What the task asks: Give back every line of the data, word for word.

Stored entries:
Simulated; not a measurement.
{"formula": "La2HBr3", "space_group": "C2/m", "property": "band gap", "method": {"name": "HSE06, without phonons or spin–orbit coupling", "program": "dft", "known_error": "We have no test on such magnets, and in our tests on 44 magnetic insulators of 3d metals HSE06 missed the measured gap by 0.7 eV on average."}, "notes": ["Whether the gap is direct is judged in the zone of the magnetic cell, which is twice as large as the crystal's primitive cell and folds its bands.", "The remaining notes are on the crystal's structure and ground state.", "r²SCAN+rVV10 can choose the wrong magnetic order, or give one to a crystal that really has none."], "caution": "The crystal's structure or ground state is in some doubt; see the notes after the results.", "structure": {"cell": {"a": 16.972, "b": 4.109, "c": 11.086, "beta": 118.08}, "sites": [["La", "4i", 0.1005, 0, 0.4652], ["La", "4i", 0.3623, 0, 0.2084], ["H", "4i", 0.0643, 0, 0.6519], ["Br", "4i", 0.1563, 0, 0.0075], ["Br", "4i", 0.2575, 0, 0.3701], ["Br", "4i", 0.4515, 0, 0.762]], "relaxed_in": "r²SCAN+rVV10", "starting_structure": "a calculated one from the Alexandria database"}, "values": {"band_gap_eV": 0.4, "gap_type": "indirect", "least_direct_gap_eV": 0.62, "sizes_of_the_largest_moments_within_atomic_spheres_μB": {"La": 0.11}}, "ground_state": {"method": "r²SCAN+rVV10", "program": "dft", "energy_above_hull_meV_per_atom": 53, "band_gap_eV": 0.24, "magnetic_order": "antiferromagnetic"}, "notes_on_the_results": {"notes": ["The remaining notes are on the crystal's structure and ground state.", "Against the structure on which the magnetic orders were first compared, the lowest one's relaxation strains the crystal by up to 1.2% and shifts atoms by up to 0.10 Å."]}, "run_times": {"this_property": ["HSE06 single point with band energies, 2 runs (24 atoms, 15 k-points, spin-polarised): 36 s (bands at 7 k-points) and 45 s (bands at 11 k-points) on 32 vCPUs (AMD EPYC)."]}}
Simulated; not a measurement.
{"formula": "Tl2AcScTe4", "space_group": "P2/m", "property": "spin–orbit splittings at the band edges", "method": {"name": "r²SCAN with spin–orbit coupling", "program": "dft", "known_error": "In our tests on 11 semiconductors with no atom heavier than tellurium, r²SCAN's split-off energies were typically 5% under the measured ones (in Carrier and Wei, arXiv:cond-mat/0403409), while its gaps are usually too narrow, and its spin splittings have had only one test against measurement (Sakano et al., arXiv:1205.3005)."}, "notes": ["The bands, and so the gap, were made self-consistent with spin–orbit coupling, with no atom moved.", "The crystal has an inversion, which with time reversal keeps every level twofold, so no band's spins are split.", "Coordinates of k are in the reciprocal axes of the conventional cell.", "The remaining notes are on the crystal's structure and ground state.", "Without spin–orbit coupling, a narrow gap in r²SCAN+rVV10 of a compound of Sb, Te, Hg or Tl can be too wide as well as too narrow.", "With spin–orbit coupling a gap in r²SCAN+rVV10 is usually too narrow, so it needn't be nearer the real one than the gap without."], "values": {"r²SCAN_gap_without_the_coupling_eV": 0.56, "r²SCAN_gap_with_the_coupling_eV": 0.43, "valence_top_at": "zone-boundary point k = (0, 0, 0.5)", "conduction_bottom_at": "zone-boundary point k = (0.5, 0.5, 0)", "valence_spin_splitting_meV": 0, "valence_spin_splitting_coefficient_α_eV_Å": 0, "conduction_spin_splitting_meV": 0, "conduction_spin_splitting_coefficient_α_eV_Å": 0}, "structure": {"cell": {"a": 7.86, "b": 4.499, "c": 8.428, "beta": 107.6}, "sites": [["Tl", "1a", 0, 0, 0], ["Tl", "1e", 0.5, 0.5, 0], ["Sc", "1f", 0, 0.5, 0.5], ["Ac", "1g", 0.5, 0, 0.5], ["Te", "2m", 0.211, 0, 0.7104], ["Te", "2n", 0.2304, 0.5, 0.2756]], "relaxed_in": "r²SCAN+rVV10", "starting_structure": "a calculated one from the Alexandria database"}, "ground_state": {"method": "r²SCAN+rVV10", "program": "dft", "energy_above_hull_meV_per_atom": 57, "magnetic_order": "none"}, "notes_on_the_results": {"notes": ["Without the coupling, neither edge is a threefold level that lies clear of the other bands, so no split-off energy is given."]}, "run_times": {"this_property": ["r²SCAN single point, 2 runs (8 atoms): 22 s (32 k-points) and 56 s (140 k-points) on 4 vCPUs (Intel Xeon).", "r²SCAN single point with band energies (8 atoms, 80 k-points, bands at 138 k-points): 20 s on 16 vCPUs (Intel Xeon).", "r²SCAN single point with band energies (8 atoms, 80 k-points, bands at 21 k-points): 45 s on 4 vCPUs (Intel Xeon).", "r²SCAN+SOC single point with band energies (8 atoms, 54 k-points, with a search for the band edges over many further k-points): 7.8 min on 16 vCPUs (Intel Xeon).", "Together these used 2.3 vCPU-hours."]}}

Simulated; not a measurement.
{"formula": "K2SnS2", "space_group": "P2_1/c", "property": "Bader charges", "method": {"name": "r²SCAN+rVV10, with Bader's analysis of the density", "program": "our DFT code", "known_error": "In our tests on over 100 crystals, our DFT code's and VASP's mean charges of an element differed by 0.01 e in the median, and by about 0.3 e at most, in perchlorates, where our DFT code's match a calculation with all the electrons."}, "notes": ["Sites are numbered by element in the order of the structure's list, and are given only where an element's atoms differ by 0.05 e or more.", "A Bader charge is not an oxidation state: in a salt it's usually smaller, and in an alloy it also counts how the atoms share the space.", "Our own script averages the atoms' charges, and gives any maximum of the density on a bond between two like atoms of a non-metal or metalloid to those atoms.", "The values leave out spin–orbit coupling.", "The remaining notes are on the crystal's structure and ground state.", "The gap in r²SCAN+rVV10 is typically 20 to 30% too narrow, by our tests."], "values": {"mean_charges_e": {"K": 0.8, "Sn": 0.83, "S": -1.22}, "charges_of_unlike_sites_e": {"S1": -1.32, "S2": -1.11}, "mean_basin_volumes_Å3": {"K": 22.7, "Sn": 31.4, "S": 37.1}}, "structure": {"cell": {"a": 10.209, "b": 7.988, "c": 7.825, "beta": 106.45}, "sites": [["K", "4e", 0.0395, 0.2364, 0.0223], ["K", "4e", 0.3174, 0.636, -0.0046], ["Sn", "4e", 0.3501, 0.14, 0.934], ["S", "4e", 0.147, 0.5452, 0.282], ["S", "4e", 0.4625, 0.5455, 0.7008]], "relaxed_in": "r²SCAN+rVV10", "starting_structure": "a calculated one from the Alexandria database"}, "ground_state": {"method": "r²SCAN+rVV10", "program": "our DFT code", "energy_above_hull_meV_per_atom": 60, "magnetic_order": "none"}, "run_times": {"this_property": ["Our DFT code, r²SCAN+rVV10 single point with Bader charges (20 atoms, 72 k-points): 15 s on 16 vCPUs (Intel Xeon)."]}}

Reply to the exercise:
Simulated; not a measurement.
{"formula": "La2HBr3", "space_group": "C2/m", "property": "band gap", "method": {"name": "HSE06, without phonons or spin–orbit coupling", "program": "dft", "known_error": "We have no test on such magnets, and in our tests on 44 magnetic insulators of 3d metals HSE06 missed the measured gap by 0.7 eV on average."}, "notes": ["Whether the gap is direct is judged in the zone of the magnetic cell, which is twice as large as the crystal's primitive cell and folds its bands.", "The remaining notes are on the crystal's structure and ground state.", "r²SCAN+rVV10 can choose the wrong magnetic order, or give one to a crystal that really has none."], "caution": "The crystal's structure or ground state is in some doubt; see the notes after the results.", "structure": {"cell": {"a": 16.972, "b": 4.109, "c": 11.086, "beta": 118.08}, "sites": [["La", "4i", 0.1005, 0, 0.4652], ["La", "4i", 0.3623, 0, 0.2084], ["H", "4i", 0.0643, 0, 0.6519], ["Br", "4i", 0.1563, 0, 0.0075], ["Br", "4i", 0.2575, 0, 0.3701], ["Br", "4i", 0.4515, 0, 0.762]], "relaxed_in": "r²SCAN+rVV10", "starting_structure": "a calculated one from the Alexandria database"}, "values": {"band_gap_eV": 0.4, "gap_type": "indirect", "least_direct_gap_eV": 0.62, "sizes_of_the_largest_moments_within_atomic_spheres_μB": {"La": 0.11}}, "ground_state": {"method": "r²SCAN+rVV10", "program": "dft", "energy_above_hull_meV_per_atom": 53, "band_gap_eV": 0.24, "magnetic_order": "antiferromagnetic"}, "notes_on_the_results": {"notes": ["The remaining notes are on the crystal's structure and ground state.", "Against the structure on which the magnetic orders were first compared, the lowest one's relaxation strains the crystal by up to 1.2% and shifts atoms by up to 0.10 Å."]}, "run_times": {"this_property": ["HSE06 single point with band energies, 2 runs (24 atoms, 15 k-points, spin-polarised): 36 s (bands at 7 k-points) and 45 s (bands at 11 k-points) on 32 vCPUs (AMD EPYC)."]}}
Simulated; not a measurement.
{"formula": "Tl2AcScTe4", "space_group": "P2/m", "property": "spin–orbit splittings at the band edges", "method": {"name": "r²SCAN with spin–orbit coupling", "program": "dft", "known_error": "In our tests on 11 semiconductors with no atom heavier than tellurium, r²SCAN's split-off energies were typically 5% under the measured ones (in Carrier and Wei, arXiv:cond-mat/0403409), while its gaps are usually too narrow, and its spin splittings have had only one test against measurement (Sakano et al., arXiv:1205.3005)."}, "notes": ["The bands, and so the gap, were made self-consistent with spin–orbit coupling, with no atom moved.", "The crystal has an inversion, which with time reversal keeps every level twofold, so no band's spins are split.", "Coordinates of k are in the reciprocal axes of the conventional cell.", "The remaining notes are on the crystal's structure and ground state.", "Without spin–orbit coupling, a narrow gap in r²SCAN+rVV10 of a compound of Sb, Te, Hg or Tl can be too wide as well as too narrow.", "With spin–orbit coupling a gap in r²SCAN+rVV10 is usually too narrow, so it needn't be nearer the real one than the gap without."], "values": {"r²SCAN_gap_without_the_coupling_eV": 0.56, "r²SCAN_gap_with_the_coupling_eV": 0.43, "valence_top_at": "zone-boundary point k = (0, 0, 0.5)", "conduction_bottom_at": "zone-boundary point k = (0.5, 0.5, 0)", "valence_spin_splitting_meV": 0, "valence_spin_splitting_coefficient_α_eV_Å": 0, "conduction_spin_splitting_meV": 0, "conduction_spin_splitting_coefficient_α_eV_Å": 0}, "structure": {"cell": {"a": 7.86, "b": 4.499, "c": 8.428, "beta": 107.6}, "sites": [["Tl", "1a", 0, 0, 0], ["Tl", "1e", 0.5, 0.5, 0], ["Sc", "1f", 0, 0.5, 0.5], ["Ac", "1g", 0.5, 0, 0.5], ["Te", "2m", 0.211, 0, 0.7104], ["Te", "2n", 0.2304, 0.5, 0.2756]], "relaxed_in": "r²SCAN+rVV10", "starting_structure": "a calculated one from the Alexandria database"}, "ground_state": {"method": "r²SCAN+rVV10", "program": "dft", "energy_above_hull_meV_per_atom": 57, "magnetic_order": "none"}, "notes_on_the_results": {"notes": ["Without the coupling, neither edge is a threefold level that lies clear of the other bands, so no split-off energy is given."]}, "run_times": {"this_property": ["r²SCAN single point, 2 runs (8 atoms): 22 s (32 k-points) and 56 s (140 k-points) on 4 vCPUs (Intel Xeon).", "r²SCAN single point with band energies (8 atoms, 80 k-points, bands at 138 k-points): 20 s on 16 vCPUs (Intel Xeon).", "r²SCAN single point with band energies (8 atoms, 80 k-points, bands at 21 k-points): 45 s on 4 vCPUs (Intel Xeon).", "r²SCAN+SOC single point with band energies (8 atoms, 54 k-points, with a search for the band edges over many further k-points): 7.8 min on 16 vCPUs (Intel Xeon).", "Together these used 2.3 vCPU-hours."]}}

Simulated; not a measurement.
{"formula": "K2SnS2", "space_group": "P2_1/c", "property": "Bader charges", "method": {"name": "r²SCAN+rVV10, with Bader's analysis of the density", "program": "our DFT code", "known_error": "In our tests on over 100 crystals, our DFT code's and VASP's mean charges of an element differed by 0.01 e in the median, and by about 0.3 e at most, in perchlorates, where our DFT code's match a calculation with all the electrons."}, "notes": ["Sites are numbered by element in the order of the structure's list, and are given only where an element's atoms differ by 0.05 e or more.", "A Bader charge is not an oxidation state: in a salt it's usually smaller, and in an alloy it also counts how the atoms share the space.", "Our own script averages the atoms' charges, and gives any maximum of the density on a bond between two like atoms of a non-metal or metalloid to those atoms.", "The values leave out spin–orbit coupling.", "The remaining notes are on the crystal's structure and ground state.", "The gap in r²SCAN+rVV10 is typically 20 to 30% too narrow, by our tests."], "values": {"mean_charges_e": {"K": 0.8, "Sn": 0.83, "S": -1.22}, "charges_of_unlike_sites_e": {"S1": -1.32, "S2": -1.11}, "mean_basin_volumes_Å3": {"K": 22.7, "Sn": 31.4, "S": 37.1}}, "structure": {"cell": {"a": 10.209, "b": 7.988, "c": 7.825, "beta": 106.45}, "sites": [["K", "4e", 0.0395, 0.2364, 0.0223], ["K", "4e", 0.3174, 0.636, -0.0046], ["Sn", "4e", 0.3501, 0.14, 0.934], ["S", "4e", 0.147, 0.5452, 0.282], ["S", "4e", 0.4625, 0.5455, 0.7008]], "relaxed_in": "r²SCAN+rVV10", "starting_structure": "a calculated one from the Alexandria database"}, "ground_state": {"method": "r²SCAN+rVV10", "program": "our DFT code", "energy_above_hull_meV_per_atom": 60, "magnetic_order": "none"}, "run_times": {"this_property": ["Our DFT code, r²SCAN+rVV10 single point with Bader charges (20 atoms, 72 k-points): 15 s on 16 vCPUs (Intel Xeon)."]}}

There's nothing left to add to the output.